Chief Inspector Max Cámara of the Valencia PD has detested everything to do with “blood-in-the-sand” ever since as a child he saw a matador sink a sword into an already crippled, helpless animal. Young as he was, he regarded the contest as shamefully unequal. Years later, however, he finds himself reluctantly standing in for his boss, the police commissioner, at a particularly significant corrida. It features nonpareil matador Jorge Blanco, who through his consummate skill and exemplary bearing has almost single-handedly rescued bullfighting from what had seemed an inexorable decline. As usual, Blanco’s performance is heroic. He’s the darling of the crowd—with, it turns out, a notable exception, since later that same night his naked, mutilated body is discovered in the deserted bull ring. So, because happenstance put him at the scene, Cámara catches a case he’d much rather have done without.
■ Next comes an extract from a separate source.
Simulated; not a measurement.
{"formula": "Fe21O23", "space_group": "P1", "property": "effective masses", "method": {"name": "r²SCAN+U without spin–orbit coupling or phonons, as the bare bands' conductivity masses, averaged over each edge's carriers at 300 K", "program": "The DFT code and BoltzTraP2 26.3.1"}, "notes": ["A carrier's mass is the harmonic mean over directions.", "The distance to the next band is the least at one k-point, among the states within 0.1 eV of the edge.", "The moments are held in their order, which a real crystal may have lost at 300 K. Another order, even of nearly the same energy, can halve or double a heavy mass.", "Values are capped at 50 mₑ. A heavier mass is only rough, and the interpolation's noise can make it far too light.", "The calculated cell is nearly 46 copies of a smaller one. That folds the bands, so the next band can be the same one, brought from another wavevector.", "These masses can depend strongly on the U, and with the same U two codes differed by a quarter in one of our tests. Real carriers in such a crystal may hop as small polarons, which are left out.", "The remaining notes are on the crystal's structure and ground state.", "In our tests on oxides, the gap in r²SCAN with a U missed measured ones by 0.5 eV on average, and was about as often too wide as too narrow.", "r²SCAN+U can choose the wrong magnetic order, or give one to a crystal that really has none."], "caution": "Some of these results are doubtful; see the notes after them.", "structure": {"cell": {"a": 6.864, "b": 8.032, "c": 9.658, "alpha": 82.28, "beta": 73.12, "gamma": 64.49}, "sites": [["Fe", "1a", 0, 0, 0], ["Fe", "1a", 0.0155, 0.4384, 0.3542], ["Fe", "1a", 0.0649, 0.8788, 0.7088], ["Fe", "1a", 0.1023, 0.313, 0.0538], ["Fe", "1a", 0.1659, 0.7366, 0.4001], ["Fe", "1a", 0.2531, 0.614, 0.0988], ["Fe", "1a", 0.2871, 0.0572, 0.4436], ["Fe", "1a", 0.3349, 0.4763, 0.7893], ["Fe", "1a", 0.3858, 0.9031, 0.1414], ["Fe", "1a", 0.4134, 0.3567, 0.4825], ["Fe", "1a", 0.4573, 0.8024, 0.8232], ["Fe", "1a", 0.5124, 0.2205, 0.1805], ["Fe", "1a", 0.5509, 0.6487, 0.521], ["Fe", "1a", 0.5763, 0.0978, 0.8763], ["Fe", "1a", 0.6688, 0.9648, 0.578], ["Fe", "1a", 0.7313, 0.3953, 0.9245], ["Fe", "1a", 0.7691, 0.8174, 0.2716], ["Fe", "1a", 0.8183, 0.2624, 0.6243], ["Fe", "1a", 0.8396, 0.7085, 0.9725], ["Fe", "1a", 0.8886, 0.1375, 0.3132], ["Fe", "1a", 0.9445, 0.5591, 0.6688], ["O", "1a", 0.0172, 0.4527, 0.8796], ["O", "1a", 0.085, 0.8549, 0.2008], ["O", "1a", 0.1092, 0.2974, 0.5459], ["O", "1a", 0.1572, 0.7469, 0.9077], ["O", "1a", 0.2003, 0.1783, 0.2454], ["O", "1a", 0.2334, 0.6046, 0.6063], ["O", "1a", 0.2999, 0.0546, 0.9607], ["O", "1a", 0.3192, 0.4707, 0.289], ["O", "1a", 0.3741, 0.8965, 0.6298], ["O", "1a", 0.3991, 0.3654, 0.9892], ["O", "1a", 0.4297, 0.8124, 0.343], ["O", "1a", 0.5364, 0.2215, 0.6631], ["O", "1a", 0.5328, 0.6556, 0.0098], ["O", "1a", 0.5761, 0.0904, 0.3814], ["O", "1a", 0.6566, 0.5164, 0.7178], ["O", "1a", 0.6848, 0.9564, 0.0852], ["O", "1a", 0.7312, 0.3934, 0.4371], ["O", "1a", 0.775, 0.8331, 0.7667], ["O", "1a", 0.8426, 0.2391, 0.1129], ["O", "1a", 0.8566, 0.7159, 0.4622], ["O", "1a", 0.8591, 0.146, 0.8178], ["O", "1a", 0.9768, 0.5602, 0.1512], ["O", "1a", 0.9888, 0.02, 0.5041]], "relaxed_in": "r²SCAN+U (U = 2.5 eV on Fe)", "starting_structure": "a calculated one from the Materials Project"}, "values": {"electron_mass_mₑ": "over 50", "electron_masses_by_direction_mₑ": {"along a": "over 50", "at 2° from the normal to the ac plane": "over 50", "normal to the ab plane": "over 50"}, "electron_density_of_states_mass_mₑ": 19, "effective_density_of_conduction_states_at_300_K_per_cm3": 2e+21, "distance_to_the_next_conduction_band_of_its_spin_eV": 0.03, "hole_mass_mₑ": "over 50", "hole_masses_by_direction_mₑ": {"at 13° from [1−10]": "over 50", "at 3° from [110]": "over 50", "normal to the ab plane": "over 50"}, "hole_density_of_states_mass_mₑ": 17, "effective_density_of_valence_states_at_300_K_per_cm3": 1.7e+21, "distance_to_the_next_valence_band_of_its_spin_eV": 0.02}, "ground_state": {"method": "r²SCAN+U", "program": "dft", "energy_above_hull_meV_per_atom": 42, "magnetic_order": "antiferromagnetic"}, "notes_on_the_results": {"notes": ["Electrons: 89 mₑ along a, 610 at 2° from the normal to the ac plane and over 100000 normal to the ab plane, with a harmonic mean of 230. Their density-of-states mass, with all bands and valleys, is 18.7 mₑ. At the edge's own wavevector, the next band of its spin lies 0.05 eV higher. Among the states within 0.1 eV of the edge, that vertical distance falls to about 0.03 eV.", "Holes: 56 mₑ at 13° from [1−10], 99 at 3° from [110] and 5000 normal to the ab plane, with a harmonic mean of 110. Their density-of-states mass, with all bands and valleys, is 16.6 mₑ. At the edge's own wavevector, the next band of its spin lies 0.02 eV lower. Among the states within 0.1 eV of the edge, that vertical distance is no smaller.", "The remaining notes are on the crystal's structure and ground state.", "The lowest calculated mixture of competing phases rests on the fitted energy of Fe, with which that metal's compounds are usually off by 0.1 eV for each of its atoms, and seldom by over 0.3. Alloys and other metal-rich compounds of Fe are left out in r²SCAN+U, and one of them might lower the mixture."], "on_the_method": {"known_error": "We have no test on magnets or on bands as narrow as its electrons' and holes', whose masses depend strongly on the functional and the U, and whose real carriers often hop as small polarons."}}, "run_times": {"this_property": ["r²SCAN+U single point with band energies, 8 runs (88 atoms, 50 k-points, spin-polarised): from 7.9 min (bands at 31 k-points) to 18 min (bands at 108 k-points) on 16 vCPUs (AMD EPYC), summing to 2.0 h.", "BoltzTraP2, band interpolation and Boltzmann transport (88 atoms, 54 bands, 31 irreducible k-points): 7 s on 4 vCPUs (AMD EPYC).", "Together these used 32 vCPU-hours."]}}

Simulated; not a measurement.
{"formula": "SnO2", "space_group": "Pbcn", "property": "Seebeck coefficient against doping and temperature", "of": {"carriers": "holes"}, "method": {"name": "Boltzmann equation at a constant relaxation time, on HSE06's bands with spin–orbit coupling, as our own script fitted them to its levels and r²SCAN's", "program": "The DFT code and BoltzTraP2 26.3.1"}, "notes": ["BoltzTraP2 interpolated the bands from 292 k-points that symmetry leaves distinct, and misses further points near the edges by about 2 meV.", "Each mass is that of one parabolic band with as many holes and the same conductivity or Seebeck coefficient.", "The values without an axis are for grains of all orientations side by side.", "While one sign of carrier conducts, the coefficient depends on how the relaxation time changes with energy, and not on its length. The second set of values has scattering in proportion to the density of states, which in doped crystals missed measurements by more, nearly always falling short, and sometimes had the wrong sign.", "Doping only moves the Fermi level in the static crystal's bands, which is crude at 10²¹ per cm³. Phonon drag and polarons are left out, and whether the crystal can be so doped or so heated isn't calculated.", "The remaining notes are on the crystal's structure and ground state.", "The gap of an oxide of Zn, Cd, In or tetravalent Sn in r²SCAN is often half the real one."], "caution": "Some of these results are doubtful; see the notes after them.", "structure": {"cell": {"a": 4.731, "b": 5.745, "c": 5.239}, "sites": [["Sn", "4c", 0, 0.1651, 0.25], ["O", "8d", 0.2298, 0.1077, 0.5789]], "relaxed_in": "r²SCAN", "starting_structure": "a calculated one from the Open Quantum Materials Database"}, "values": {"net_doping_per_cm3": [1e+18, 1e+19, 1e+20, 1e+21], "seebeck_coefficient_microvolt_per_K": {"300 K": [822, 624, 427, 246], "600 K": [903, 705, 506, 309], "900 K": [927, 729, 530, 331]}, "seebeck_coefficient_with_scattering_by_density_of_states_microvolt_per_K": {"300 K": [699, 501, 307, 143], "600 K": [854, 656, 459, 271], "900 K": [912, 714, 516, 321]}, "seebeck_coefficient_by_axis_microvolt_per_K": {"a": {"300 K": [850, 652, 455, 271], "600 K": [918, 719, 521, 323], "900 K": [934, 736, 538, 338]}, "b": {"300 K": [788, 590, 394, 213], "600 K": [877, 679, 481, 284], "900 K": [908, 710, 512, 313]}, "c": {"300 K": [845, 647, 451, 266], "600 K": [914, 716, 517, 319], "900 K": [937, 740, 541, 342]}}, "conductivity_over_relaxation_time_1e18_per_ohm_m_s": {"300 K": [0.0064, 0.064, 0.63, 5.9], "600 K": [0.0051, 0.051, 0.51, 5.0], "900 K": [0.0044, 0.044, 0.44, 4.4]}, "conductivity_over_relaxation_time_by_axis_1e18_per_ohm_m_s": {"a": {"300 K": [0.0078, 0.078, 0.78, 7.5], "600 K": [0.0073, 0.073, 0.73, 7.3], "900 K": [0.0068, 0.068, 0.68, 6.7]}, "b": {"300 K": [0.0086, 0.086, 0.84, 7.3], "600 K": [0.0053, 0.053, 0.53, 5.1], "900 K": [0.0042, 0.042, 0.41, 4.1]}, "c": {"300 K": [0.0029, 0.029, 0.29, 2.8], "600 K": [0.0026, 0.026, 0.26, 2.6], "900 K": [0.0024, 0.024, 0.24, 2.4]}}, "fermi_level_below_the_valence_band_top_eV": {"300 K": [-0.17, -0.11, -0.05, 0.01], "600 K": [-0.42, -0.3, -0.18, -0.05], "900 K": [-0.67, -0.49, -0.32, -0.13]}, "conductivity_mass_in_electron_masses": {"300 K": [4.4, 4.4, 4.4, 4.8], "600 K": [5.6, 5.6, 5.6, 5.7], "900 K": [6.4, 6.4, 6.4, 6.4]}, "seebeck_mass_in_electron_masses": {"300 K": [13, 13, 13, 14], "600 K": [12, 12, 12, 12], "900 K": [9.5, 9.6, 9.5, 9.4]}, "highest_power_factor_over_relaxation_time_1e10_W_per_m_K2_s": {"300 K": 35, "600 K": 48, "900 K": 48}, "doping_at_that_power_factor_per_cm3": {"300 K": 1e+21, "600 K": 1e+21, "900 K": 1e+21}, "seebeck_coefficient_at_that_power_factor_microvolt_per_K": {"300 K": 246, "600 K": 309, "900 K": 331}, "gap_of_these_bands_eV": 3.14}, "ground_state": {"method": "r²SCAN", "program": "dft", "energy_above_hull_meV_per_atom": 17, "magnetic_order": "none"}, "notes_on_the_results": {"notes": ["The bands are r²SCAN's, corrected by a fit to HSE06's own levels at 54 k-points. Near the edges the fit misses a point that is left out of it by about 8 meV, on average.", "The bands have a gap of 3.14 eV, against a gap of 2.07 eV in r²SCAN with spin–orbit coupling.", "Within 0.3 eV of their top, the valence bands have maxima at Γ (one valley), at a point near k = (0.37, 0, 0.03) (2 valleys, 0.01 eV lower), at the zone-boundary point k = (0, 0.5, 0) (one valley, 0.06 eV lower), at a point near k = (0.19, 0, 0.5) (2 valleys, 0.07 eV lower) and further off at other points. Here k is in the reciprocal axes of the conventional cell. Near the valence band's top the fit misses one of HSE06's own levels by 33 meV, so a valley there may be only the fit's, and the holes' masses and coefficients may be well off. Valleys with a barrier of under 15 meV between them count as one.", "The highest power factor is sought among the dopings of 10¹⁷ to 10²¹ per cm³ that give the coefficient the carriers' own sign, and leave the Fermi level within 0.5 eV of the gap. At 300, 600 and 900 K it is still rising at one of those limits.", "The remaining notes are on the crystal's structure and ground state.", "The crystal lies 17 meV per atom above another structure of this formula, one from the Materials Project in space group P4_2/mnm."], "on_the_method": {"known_error": "In our only tests with gaps over 1 eV in r²SCAN, on three oxides and TiCoSb, whose gaps reach 2.2 eV, it fell short of all 14 measured coefficients, typically by a third."}}, "run_times": {"this_property": ["r²SCAN+SOC single point with band energies, 6 runs (12 atoms, 72 k-points): from 7 s (bands at 12 k-points) to 24 s (bands at 124 k-points) on 16 vCPUs (AMD EPYC), summing to 83 s.", "r²SCAN+SOC single point with band energies (12 atoms, 72 k-points, bands at 4 k-points): 23 s on 4 vCPUs (AMD EPYC).", "Gaussian-process model of a hybrid's correction to the bands, 4 runs: 2 to 3 s each on 4 vCPUs, summing to 11 s.", "HSE06+SOC single point with band energies, 3 runs (12 atoms, 36 k-points, light settings): from 62 s to 94 s (both of those: bands at 12 k-points) on 16 vCPUs (AMD EPYC), summing to 4.0 min.", "BoltzTraP2, band interpolation and Boltzmann transport (12 atoms, 12 bands, 292 irreducible k-points): 9 s on 4 vCPUs (AMD EPYC).", "BoltzTraP2, band interpolation and search for valleys (12 atoms, 12 bands, 292 irreducible k-points): 4 s on 4 vCPUs (AMD EPYC).", "Together these used 89 vCPU-minutes."]}}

For one thing, his personal life has recently become depressingly distracting. Moreover, it’s hard to locate a single citizen in all Valencia who takes bullfighting lightly. Rabid fans of the sport include the commissioner, the mayor and a variety of lesser politicians—all of which, as Cámara knows full well, is tantamount to seeing the case as a potential career-killer.
Webster’s insights into bullfighting shed light on aspects of the Spanish character, lifting this debut and its bleak and brooding protagonist above the ordinary.